= WORK ORDER =
Reproduce the top of the data verbatim, through and including the line that contains "Calculations on ordered".

= MATERIAL TO PROCESS =
================
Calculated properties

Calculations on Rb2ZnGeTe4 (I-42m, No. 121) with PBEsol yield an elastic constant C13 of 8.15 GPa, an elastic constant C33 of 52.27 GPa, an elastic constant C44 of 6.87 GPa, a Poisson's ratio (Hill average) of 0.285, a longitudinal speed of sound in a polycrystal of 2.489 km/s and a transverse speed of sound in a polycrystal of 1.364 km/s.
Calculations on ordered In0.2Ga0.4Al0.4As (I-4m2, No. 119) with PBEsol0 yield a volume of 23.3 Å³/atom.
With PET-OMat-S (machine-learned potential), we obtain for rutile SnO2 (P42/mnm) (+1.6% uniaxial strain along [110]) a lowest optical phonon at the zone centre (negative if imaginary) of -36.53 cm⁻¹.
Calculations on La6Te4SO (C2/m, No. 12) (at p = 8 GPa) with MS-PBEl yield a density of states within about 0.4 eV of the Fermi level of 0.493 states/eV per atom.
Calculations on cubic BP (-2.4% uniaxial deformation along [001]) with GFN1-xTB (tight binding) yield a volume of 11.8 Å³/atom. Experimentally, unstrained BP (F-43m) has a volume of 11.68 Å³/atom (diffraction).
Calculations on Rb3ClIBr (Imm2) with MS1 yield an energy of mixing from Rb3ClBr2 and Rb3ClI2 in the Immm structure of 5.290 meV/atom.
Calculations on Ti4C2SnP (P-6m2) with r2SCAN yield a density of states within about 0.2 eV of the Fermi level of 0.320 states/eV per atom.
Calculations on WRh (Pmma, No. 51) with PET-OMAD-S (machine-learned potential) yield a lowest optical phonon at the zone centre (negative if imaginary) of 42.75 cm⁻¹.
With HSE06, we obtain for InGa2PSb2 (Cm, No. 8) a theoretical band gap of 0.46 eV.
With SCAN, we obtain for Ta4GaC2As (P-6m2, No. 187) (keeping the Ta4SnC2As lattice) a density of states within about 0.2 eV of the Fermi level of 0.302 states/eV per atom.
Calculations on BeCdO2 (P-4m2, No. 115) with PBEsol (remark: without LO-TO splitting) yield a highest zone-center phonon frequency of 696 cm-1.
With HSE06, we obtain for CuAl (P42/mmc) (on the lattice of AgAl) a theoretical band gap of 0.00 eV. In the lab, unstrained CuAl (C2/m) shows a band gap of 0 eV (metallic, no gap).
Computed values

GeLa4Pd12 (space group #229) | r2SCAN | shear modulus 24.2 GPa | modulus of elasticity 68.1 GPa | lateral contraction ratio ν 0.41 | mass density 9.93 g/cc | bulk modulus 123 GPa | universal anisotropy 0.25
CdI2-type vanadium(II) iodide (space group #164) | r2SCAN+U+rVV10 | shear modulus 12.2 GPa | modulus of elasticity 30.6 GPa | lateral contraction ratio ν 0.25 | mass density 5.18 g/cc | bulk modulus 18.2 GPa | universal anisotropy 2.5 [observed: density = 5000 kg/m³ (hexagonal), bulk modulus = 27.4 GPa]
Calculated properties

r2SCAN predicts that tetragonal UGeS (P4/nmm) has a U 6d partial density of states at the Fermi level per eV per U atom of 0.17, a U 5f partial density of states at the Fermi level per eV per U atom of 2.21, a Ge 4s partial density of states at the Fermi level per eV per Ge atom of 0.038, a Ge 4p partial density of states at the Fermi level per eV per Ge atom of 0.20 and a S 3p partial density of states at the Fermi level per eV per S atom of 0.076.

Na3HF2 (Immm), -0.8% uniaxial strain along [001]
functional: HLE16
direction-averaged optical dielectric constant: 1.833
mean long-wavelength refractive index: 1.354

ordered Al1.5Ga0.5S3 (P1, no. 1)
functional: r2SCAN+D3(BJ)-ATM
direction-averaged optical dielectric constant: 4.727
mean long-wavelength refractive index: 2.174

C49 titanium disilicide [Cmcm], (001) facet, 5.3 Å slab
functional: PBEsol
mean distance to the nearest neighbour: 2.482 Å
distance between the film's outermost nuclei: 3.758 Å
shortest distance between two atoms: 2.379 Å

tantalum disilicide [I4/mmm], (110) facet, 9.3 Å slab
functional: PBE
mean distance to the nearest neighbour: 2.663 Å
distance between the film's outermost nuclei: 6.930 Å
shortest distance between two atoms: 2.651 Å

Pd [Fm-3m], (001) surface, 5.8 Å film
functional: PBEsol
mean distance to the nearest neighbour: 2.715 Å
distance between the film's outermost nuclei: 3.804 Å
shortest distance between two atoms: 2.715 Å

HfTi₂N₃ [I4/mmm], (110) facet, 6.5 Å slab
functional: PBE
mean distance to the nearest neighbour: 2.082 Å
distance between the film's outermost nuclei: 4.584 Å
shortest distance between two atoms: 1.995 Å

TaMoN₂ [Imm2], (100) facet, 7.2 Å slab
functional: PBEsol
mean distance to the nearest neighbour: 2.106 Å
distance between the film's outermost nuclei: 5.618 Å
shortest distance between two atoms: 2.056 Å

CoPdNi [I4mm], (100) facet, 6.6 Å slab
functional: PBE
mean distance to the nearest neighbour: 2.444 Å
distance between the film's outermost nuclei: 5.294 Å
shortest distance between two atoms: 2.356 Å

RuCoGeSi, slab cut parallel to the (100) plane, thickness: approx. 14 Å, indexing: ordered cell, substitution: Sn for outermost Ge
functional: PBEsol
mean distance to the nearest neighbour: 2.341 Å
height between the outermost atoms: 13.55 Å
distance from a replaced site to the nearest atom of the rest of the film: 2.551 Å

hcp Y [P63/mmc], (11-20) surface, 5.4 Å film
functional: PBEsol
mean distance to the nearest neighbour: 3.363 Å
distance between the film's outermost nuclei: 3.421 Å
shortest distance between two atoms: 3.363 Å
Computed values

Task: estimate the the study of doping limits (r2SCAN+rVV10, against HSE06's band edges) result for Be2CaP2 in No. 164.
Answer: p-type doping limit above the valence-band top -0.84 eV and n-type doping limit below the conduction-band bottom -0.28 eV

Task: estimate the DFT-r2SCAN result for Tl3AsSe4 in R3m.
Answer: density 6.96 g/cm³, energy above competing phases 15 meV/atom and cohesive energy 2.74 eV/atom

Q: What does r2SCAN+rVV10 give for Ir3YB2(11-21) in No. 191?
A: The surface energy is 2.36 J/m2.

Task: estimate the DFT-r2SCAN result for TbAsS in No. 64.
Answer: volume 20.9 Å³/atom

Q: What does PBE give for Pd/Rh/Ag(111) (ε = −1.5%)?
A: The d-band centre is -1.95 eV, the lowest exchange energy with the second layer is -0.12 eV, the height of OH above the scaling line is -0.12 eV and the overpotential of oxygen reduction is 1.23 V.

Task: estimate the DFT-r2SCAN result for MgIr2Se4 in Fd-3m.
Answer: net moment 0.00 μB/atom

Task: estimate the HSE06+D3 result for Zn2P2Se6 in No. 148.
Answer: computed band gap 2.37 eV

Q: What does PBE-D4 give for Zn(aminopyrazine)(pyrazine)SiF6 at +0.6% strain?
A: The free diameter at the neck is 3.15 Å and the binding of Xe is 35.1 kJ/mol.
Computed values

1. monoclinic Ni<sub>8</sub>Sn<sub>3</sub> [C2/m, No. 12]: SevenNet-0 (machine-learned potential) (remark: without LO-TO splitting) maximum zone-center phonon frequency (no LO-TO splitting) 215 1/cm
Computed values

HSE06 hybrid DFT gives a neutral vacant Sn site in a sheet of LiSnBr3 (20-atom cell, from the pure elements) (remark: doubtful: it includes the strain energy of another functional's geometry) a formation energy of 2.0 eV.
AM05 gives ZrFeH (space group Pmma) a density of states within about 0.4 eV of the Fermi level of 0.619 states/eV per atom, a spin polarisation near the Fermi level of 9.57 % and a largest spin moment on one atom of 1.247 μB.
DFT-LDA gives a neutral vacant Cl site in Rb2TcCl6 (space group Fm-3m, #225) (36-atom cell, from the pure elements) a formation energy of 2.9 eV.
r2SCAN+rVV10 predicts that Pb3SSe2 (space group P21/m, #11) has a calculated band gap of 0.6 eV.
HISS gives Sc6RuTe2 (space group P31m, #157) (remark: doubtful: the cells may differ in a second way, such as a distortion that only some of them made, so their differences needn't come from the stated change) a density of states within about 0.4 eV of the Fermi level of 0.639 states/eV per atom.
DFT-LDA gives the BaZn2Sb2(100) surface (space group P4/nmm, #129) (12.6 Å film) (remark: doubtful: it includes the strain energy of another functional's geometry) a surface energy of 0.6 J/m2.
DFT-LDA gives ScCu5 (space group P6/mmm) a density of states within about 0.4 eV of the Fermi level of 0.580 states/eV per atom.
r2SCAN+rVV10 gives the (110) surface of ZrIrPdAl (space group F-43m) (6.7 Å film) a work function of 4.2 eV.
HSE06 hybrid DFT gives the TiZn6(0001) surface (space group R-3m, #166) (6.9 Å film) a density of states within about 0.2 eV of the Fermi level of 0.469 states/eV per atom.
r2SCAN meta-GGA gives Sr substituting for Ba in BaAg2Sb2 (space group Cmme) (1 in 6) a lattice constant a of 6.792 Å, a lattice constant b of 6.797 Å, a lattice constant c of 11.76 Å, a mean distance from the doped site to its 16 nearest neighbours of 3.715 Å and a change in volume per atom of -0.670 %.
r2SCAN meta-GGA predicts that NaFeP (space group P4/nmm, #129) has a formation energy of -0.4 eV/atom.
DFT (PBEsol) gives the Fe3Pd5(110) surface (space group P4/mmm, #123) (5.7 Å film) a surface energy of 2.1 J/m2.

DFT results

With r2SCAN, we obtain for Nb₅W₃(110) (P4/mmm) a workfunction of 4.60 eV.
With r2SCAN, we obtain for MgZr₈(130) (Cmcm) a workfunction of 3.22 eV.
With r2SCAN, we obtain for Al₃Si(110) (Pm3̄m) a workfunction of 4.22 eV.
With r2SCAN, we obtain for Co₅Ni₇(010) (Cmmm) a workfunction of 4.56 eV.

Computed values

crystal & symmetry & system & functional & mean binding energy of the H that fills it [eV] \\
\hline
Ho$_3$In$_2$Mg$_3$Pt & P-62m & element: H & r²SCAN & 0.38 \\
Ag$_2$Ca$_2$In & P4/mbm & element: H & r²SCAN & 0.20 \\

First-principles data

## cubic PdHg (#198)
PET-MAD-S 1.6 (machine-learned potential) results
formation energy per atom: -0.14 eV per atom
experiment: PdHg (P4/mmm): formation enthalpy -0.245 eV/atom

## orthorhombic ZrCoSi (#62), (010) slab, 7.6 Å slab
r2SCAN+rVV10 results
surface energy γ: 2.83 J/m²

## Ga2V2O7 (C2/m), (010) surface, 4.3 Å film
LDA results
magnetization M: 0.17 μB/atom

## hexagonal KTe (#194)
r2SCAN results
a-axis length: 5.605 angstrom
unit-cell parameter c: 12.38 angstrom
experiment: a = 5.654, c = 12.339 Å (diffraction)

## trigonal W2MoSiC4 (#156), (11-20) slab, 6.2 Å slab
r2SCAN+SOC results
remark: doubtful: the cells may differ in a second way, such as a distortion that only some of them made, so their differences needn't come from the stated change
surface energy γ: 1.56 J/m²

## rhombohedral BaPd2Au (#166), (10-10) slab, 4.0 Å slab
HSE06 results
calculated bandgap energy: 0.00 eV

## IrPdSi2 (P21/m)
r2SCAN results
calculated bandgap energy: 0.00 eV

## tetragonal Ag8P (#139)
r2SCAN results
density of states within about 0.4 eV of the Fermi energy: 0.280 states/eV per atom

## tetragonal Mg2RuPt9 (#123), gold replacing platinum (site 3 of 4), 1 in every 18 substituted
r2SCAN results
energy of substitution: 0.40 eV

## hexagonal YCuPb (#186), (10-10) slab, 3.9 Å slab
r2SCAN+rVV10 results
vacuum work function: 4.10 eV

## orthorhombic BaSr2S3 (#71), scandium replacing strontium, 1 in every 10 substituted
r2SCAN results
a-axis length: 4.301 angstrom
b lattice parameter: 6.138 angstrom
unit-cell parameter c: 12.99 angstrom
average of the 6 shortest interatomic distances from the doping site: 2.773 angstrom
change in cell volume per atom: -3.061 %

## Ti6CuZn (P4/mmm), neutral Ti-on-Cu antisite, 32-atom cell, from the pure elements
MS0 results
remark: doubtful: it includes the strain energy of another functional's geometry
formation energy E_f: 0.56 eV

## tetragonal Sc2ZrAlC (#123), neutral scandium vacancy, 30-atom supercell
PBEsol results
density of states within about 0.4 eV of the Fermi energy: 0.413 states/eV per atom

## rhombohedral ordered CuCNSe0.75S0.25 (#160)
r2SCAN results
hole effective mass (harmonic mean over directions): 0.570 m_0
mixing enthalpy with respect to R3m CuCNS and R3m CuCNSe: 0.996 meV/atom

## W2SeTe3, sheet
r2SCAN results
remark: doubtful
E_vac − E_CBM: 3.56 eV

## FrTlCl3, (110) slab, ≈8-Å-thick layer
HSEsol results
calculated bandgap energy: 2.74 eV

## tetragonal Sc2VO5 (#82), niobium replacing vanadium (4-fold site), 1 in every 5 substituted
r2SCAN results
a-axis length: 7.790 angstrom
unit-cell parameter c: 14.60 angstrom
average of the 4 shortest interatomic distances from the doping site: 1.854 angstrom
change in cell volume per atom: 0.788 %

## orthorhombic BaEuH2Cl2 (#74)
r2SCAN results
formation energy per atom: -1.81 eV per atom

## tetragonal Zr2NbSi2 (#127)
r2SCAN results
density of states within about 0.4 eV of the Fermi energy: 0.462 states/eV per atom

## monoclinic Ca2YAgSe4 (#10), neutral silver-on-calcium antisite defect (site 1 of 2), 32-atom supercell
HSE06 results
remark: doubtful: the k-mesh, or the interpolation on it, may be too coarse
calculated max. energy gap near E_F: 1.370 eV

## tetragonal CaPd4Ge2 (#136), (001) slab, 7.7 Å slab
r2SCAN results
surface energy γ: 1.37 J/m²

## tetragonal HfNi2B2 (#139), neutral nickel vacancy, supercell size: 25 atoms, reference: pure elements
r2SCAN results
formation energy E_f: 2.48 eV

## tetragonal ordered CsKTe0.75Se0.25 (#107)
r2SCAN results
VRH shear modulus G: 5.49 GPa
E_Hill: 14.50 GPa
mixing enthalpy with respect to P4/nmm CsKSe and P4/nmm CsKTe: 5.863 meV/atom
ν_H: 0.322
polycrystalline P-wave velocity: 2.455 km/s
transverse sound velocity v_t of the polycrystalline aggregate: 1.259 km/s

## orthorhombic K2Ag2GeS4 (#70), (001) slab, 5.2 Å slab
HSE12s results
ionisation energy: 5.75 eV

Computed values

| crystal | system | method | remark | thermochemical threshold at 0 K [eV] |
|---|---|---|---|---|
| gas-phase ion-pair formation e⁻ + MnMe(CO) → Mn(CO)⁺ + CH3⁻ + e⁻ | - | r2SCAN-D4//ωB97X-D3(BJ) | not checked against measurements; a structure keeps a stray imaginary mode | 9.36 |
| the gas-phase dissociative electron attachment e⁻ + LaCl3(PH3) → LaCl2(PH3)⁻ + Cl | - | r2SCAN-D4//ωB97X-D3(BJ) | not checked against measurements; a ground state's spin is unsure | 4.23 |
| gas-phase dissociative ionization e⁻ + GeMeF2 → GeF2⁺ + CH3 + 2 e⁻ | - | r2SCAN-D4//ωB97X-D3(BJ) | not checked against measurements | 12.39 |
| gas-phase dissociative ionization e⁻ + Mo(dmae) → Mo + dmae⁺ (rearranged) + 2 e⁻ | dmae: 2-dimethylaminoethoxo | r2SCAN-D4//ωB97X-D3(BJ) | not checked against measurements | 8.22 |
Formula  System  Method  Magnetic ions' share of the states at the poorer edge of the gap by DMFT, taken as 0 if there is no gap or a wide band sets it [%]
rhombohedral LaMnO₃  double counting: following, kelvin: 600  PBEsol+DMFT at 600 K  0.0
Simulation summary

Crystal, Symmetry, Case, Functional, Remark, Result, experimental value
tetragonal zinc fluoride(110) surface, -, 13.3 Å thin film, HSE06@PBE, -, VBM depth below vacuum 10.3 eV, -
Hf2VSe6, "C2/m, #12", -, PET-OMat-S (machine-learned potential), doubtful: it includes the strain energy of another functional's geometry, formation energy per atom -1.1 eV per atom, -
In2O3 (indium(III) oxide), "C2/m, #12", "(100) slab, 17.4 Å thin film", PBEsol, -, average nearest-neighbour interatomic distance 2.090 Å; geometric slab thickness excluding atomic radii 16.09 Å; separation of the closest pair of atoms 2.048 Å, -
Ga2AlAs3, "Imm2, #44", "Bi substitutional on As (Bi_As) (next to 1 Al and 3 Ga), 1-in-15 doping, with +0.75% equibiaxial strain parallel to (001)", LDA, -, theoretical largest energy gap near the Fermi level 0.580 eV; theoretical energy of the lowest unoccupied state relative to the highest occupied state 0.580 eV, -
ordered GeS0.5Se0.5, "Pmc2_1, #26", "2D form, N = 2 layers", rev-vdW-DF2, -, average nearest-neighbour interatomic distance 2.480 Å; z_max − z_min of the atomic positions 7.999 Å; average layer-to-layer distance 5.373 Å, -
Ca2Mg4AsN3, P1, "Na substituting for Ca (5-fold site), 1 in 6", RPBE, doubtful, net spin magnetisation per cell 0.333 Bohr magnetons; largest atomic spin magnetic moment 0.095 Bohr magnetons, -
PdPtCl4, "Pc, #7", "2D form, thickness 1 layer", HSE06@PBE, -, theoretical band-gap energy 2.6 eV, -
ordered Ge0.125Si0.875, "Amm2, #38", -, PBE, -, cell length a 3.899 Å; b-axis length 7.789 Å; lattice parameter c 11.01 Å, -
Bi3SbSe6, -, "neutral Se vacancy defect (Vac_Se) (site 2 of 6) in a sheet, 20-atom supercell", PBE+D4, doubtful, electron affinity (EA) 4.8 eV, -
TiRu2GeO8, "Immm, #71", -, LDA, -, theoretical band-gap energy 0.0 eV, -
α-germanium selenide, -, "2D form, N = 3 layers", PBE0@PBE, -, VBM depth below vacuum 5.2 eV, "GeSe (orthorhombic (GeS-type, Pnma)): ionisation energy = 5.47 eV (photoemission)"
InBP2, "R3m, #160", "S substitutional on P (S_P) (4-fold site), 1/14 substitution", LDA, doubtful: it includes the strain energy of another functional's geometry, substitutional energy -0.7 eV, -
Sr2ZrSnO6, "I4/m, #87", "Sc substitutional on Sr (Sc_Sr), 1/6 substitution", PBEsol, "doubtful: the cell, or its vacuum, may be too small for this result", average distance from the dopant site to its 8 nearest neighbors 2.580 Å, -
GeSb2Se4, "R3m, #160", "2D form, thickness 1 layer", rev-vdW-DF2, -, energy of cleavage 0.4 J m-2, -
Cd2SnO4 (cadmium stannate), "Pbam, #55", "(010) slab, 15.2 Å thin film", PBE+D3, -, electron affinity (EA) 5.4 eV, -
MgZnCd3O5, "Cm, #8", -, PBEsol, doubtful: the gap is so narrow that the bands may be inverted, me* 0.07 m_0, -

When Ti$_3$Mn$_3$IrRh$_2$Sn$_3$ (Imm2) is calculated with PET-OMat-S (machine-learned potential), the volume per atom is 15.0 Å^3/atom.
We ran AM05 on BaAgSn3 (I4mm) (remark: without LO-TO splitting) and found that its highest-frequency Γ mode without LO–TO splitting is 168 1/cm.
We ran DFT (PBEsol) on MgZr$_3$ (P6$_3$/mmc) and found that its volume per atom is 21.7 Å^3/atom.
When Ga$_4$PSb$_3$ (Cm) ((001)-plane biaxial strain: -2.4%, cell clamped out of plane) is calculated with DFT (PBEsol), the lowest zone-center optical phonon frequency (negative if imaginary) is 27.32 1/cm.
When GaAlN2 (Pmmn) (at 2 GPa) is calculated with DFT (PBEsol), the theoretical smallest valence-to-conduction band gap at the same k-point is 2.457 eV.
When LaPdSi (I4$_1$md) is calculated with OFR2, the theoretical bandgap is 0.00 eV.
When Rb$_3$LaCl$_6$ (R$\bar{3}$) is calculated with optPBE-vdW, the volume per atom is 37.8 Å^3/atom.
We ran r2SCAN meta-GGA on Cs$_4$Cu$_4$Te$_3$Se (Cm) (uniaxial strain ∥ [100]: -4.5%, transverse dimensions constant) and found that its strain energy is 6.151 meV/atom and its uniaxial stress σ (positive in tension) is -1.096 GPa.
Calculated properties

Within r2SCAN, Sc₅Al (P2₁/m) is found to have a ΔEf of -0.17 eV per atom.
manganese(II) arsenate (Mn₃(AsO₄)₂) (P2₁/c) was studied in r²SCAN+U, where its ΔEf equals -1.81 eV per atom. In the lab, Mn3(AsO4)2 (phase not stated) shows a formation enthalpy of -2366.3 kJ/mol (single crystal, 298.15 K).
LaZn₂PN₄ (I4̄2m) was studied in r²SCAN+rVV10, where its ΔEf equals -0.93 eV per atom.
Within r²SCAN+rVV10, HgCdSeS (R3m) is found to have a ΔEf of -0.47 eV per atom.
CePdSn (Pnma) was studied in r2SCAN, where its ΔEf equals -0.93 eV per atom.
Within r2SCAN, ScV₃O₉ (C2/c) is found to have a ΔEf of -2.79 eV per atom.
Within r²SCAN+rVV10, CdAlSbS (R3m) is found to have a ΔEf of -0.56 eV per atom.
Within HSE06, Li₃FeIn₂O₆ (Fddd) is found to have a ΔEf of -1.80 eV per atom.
================
= OUTPUT =
Calculated properties

Calculations on Rb2ZnGeTe4 (I-42m, No. 121) with PBEsol yield an elastic constant C13 of 8.15 GPa, an elastic constant C33 of 52.27 GPa, an elastic constant C44 of 6.87 GPa, a Poisson's ratio (Hill average) of 0.285, a longitudinal speed of sound in a polycrystal of 2.489 km/s and a transverse speed of sound in a polycrystal of 1.364 km/s.
Calculations on ordered In0.2Ga0.4Al0.4As (I-4m2, No. 119) with PBEsol0 yield a volume of 23.3 Å³/atom.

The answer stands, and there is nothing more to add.